• **PROBLEM DESCRIPTION**
Quote the entries below from the line with "The (110) face of HfSnS4" through the line with "Mn2NiPd3Ge3 (space group", both ends included, and only those lines.

━━ DATA SECTION ━━

First-principles data

The (001) face of GeSiO4 (space group P-421m, tetragonal) (slab thickness = 16.7 Å) was studied in r²SCAN, where its electron affinity (EA) equals 5.23 eV.
The (11-20) face of Cs2PdC2 (space group P-3m1, trigonal) (slab thickness = 11.5 Å) was studied in HSE06@PBE, where its theoretical smallest direct gap equals 2.443 eV.
Antimony-site tungsten in TaSbO5 (space group Amm2, orthorhombic) (1 out of 4) was studied in r²SCAN (remark: doubtful: it includes the strain energy of another functional's geometry), where its energy of substitution equals -2.33 eV.
Within PBE, a neutral scandium vacancy (site 1 of 2) in Sc3Al2N5 (space group R-3m, rhombohedral) (40-atom cell, μi = μi(pure element)) (remark: doubtful: it includes the strain energy of another functional's geometry) is found to have a formation energy E_f of 8.96 eV.
Within PBEsol, Au6CdZrSe4S2 (space group P1, triclinic) is found to have a conduction-band effective mass of 0.23 m_0.
A freestanding sheet of Ge2BiSb3Te8 (space group Cm, monoclinic) (number of layers: 1) was studied in HSE06@PBE, where its theoretical smallest direct gap equals 0.906 eV.
Within WC, Sc2InN3 (space group C2/m, monoclinic) (remark: doubtful: it includes the strain energy of another functional's geometry) is found to have an E_f of -1.28 eV per atom.
Within LDA, the (100) face of LaSbTe (space group P4/nmm, tetragonal) (slab thickness = 6.5 Å) (remark: doubtful) is found to have a density of states within about 0.2 eV of the Fermi energy of 0.765 states/eV per atom.
Within PBE, aluminum-site tin in RuCuAl (space group F-43m, cubic) (1 out of 8) is found to have an energy of substitution of 0.60 eV.
Within PBE, the (100) face of Pt2GeSi (space group Pmma, orthorhombic) (slab thickness = 7.5 Å) is found to have a mean NN distance of 2.473 Å, a z_max − z_min of the slab's atomic positions of 5.284 Å and a minimum nearest-neighbour distance of 2.468 Å.
Within LDA, the (010) surface of Si2N2O (space group Cmc21) (5.5 Å film) is found to have a theoretical bandgap energy of 2.57 eV.
Within PBE, the (100) surface of IrPtO4 (space group P-421m) (4.6 Å film) is found to have a work function of 6.44 eV.
Within PBE, a neutral silicon vacancy (site 2 of 2) in alpha-silicon nitride (in the nitrogen-rich limit, using a cell of 28 atoms) is found to have a formation energy E_f of 8.76 eV.
The (100) face of alpha-cristobalite germania (slab thickness = 5.0 Å) was studied in PBEsol+D3(BJ), where its VBM depth below vacuum equals 8.42 eV.
tantalum carbide (space group P63mc, hexagonal) was studied in PBE, where its density of states within about 0.4 eV of the Fermi energy equals 0.352 states/eV per atom.
Within PBEsol, La substituting for K (19-fold site) in K2Ag8Te3Se3 (space group Pmm2) (1 in 4) is found to have an energy of substitution of -1.94 eV.
A freestanding sheet of As2Si3O9 (space group P63/m, hexagonal) (number of layers: 1) was studied in LDA, where its hole effective mass mh* harmonically averaged over directions equals 7.069 m_0.
The (110) face of HfSnS4 (space group Imma, orthorhombic) (slab thickness = 7.7 Å) was studied in HSE06@PBE, where its electron affinity (EA) equals 4.93 eV.
The (010) surface of YIn2N3 (space group Immm) (9.7 Å film) was studied in PBE, where its surface energy σ equals 0.77 J m-2.
Mn2NiPd3Ge3 (space group Amm2, orthorhombic) was studied in r²SCAN, where its density of states within about 0.4 eV of the Fermi energy equals 0.416 states/eV per atom, its spin polarization near EF equals -40.57 % and its maximum site-projected spin moment equals 3.802 Bohr magnetons.
Within SevenNet-l3i5 (machine-learned potential), KCaCO3F (space group P-6m2, hexagonal) is found to have a volume per atom of 14.9 Å3/atom. Experiment gives KCaCO3F (P-6m2) a volume of 14.34 Å³/atom (295 K, diffraction).
The (11-20) face of Zn2SSe (space group R3m, rhombohedral) (slab thickness = 7.9 Å) was studied in revPBE+D3(BJ), where its electron affinity (EA) equals 3.60 eV.
The (110) face of cadmium oxide (space group Fm-3m, cubic) (slab thickness = 9.9 Å) was studied in r²SCAN, where its mean NN distance equals 2.292 Å, its z_max − z_min of the slab's atomic positions equals 8.193 Å and its minimum nearest-neighbour distance equals 2.264 Å.
The (11-20) face of PtAu (space group P-6m2, hexagonal) (slab thickness = 5.6 Å) was studied in PBEsol, where its density of states within about 0.2 eV of the Fermi energy equals 0.923 states/eV per atom.
The (100) face of V3B4 (space group Immm, orthorhombic) (slab thickness = 7.4 Å) was studied in r²SCAN (remark: doubtful: it includes the strain energy of another functional's geometry), where its surface energy σ equals 3.92 J m-2.
Within PBEsol, the (11-20) face of Y2CoAgSb2 (space group R3m, rhombohedral) (slab thickness = 6.8 Å) is found to have a mean NN distance of 2.650 Å, a z_max − z_min of the slab's atomic positions of 5.583 Å and a minimum nearest-neighbour distance of 2.516 Å.
Cd substituting for Ca in CaNiH3 (space group R-3m) (1 in 7) was studied in revTPSS (remark: doubtful: it includes the strain energy of another functional's geometry), where its energy of substitution equals 2.92 eV.
Within PBE, the (100) face of AlGaAs2 (space group P-4m2, tetragonal) (slab thickness = 14.3 Å) is found to have a surface energy σ of 0.64 J m-2.
Within revPBE, a neutral scandium vacancy (site 1 of 2) in ScInN2 (space group P-3m1, trigonal) (36-site supercell) is found to have a maximum site-projected spin moment of 0.234 Bohr magnetons.
The (010) surface of HfSnO4 (space group Cmmm) (13.6 Å film) was studied in PBEsol, where its mean NN distance equals 2.017 Å, its z_max − z_min of the slab's atomic positions equals 13.15 Å and its minimum nearest-neighbour distance equals 1.953 Å.
aluminum monoselenide (space group C2/m, monoclinic) was studied in r²SCAN+D3(BJ), where its hole effective mass mh* harmonically averaged over directions equals 0.464 m_0.
Within PBE, FeCoB (space group Fmmm, orthorhombic) is found to have a density of states within about 0.2 eV of the Fermi energy of 0.722 states/eV per atom, a spin polarization near EF of -21.31 % and a maximum site-projected spin moment of 1.947 Bohr magnetons.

━━━

• **EXPECTED ANSWER**
The (110) face of HfSnS4 (space group Imma, orthorhombic) (slab thickness = 7.7 Å) was studied in HSE06@PBE, where its electron affinity (EA) equals 4.93 eV.
The (010) surface of YIn2N3 (space group Immm) (9.7 Å film) was studied in PBE, where its surface energy σ equals 0.77 J m-2.
Mn2NiPd3Ge3 (space group Amm2, orthorhombic) was studied in r²SCAN, where its density of states within about 0.4 eV of the Fermi energy equals 0.416 states/eV per atom, its spin polarization near EF equals -40.57 % and its maximum site-projected spin moment equals 3.802 Bohr magnetons.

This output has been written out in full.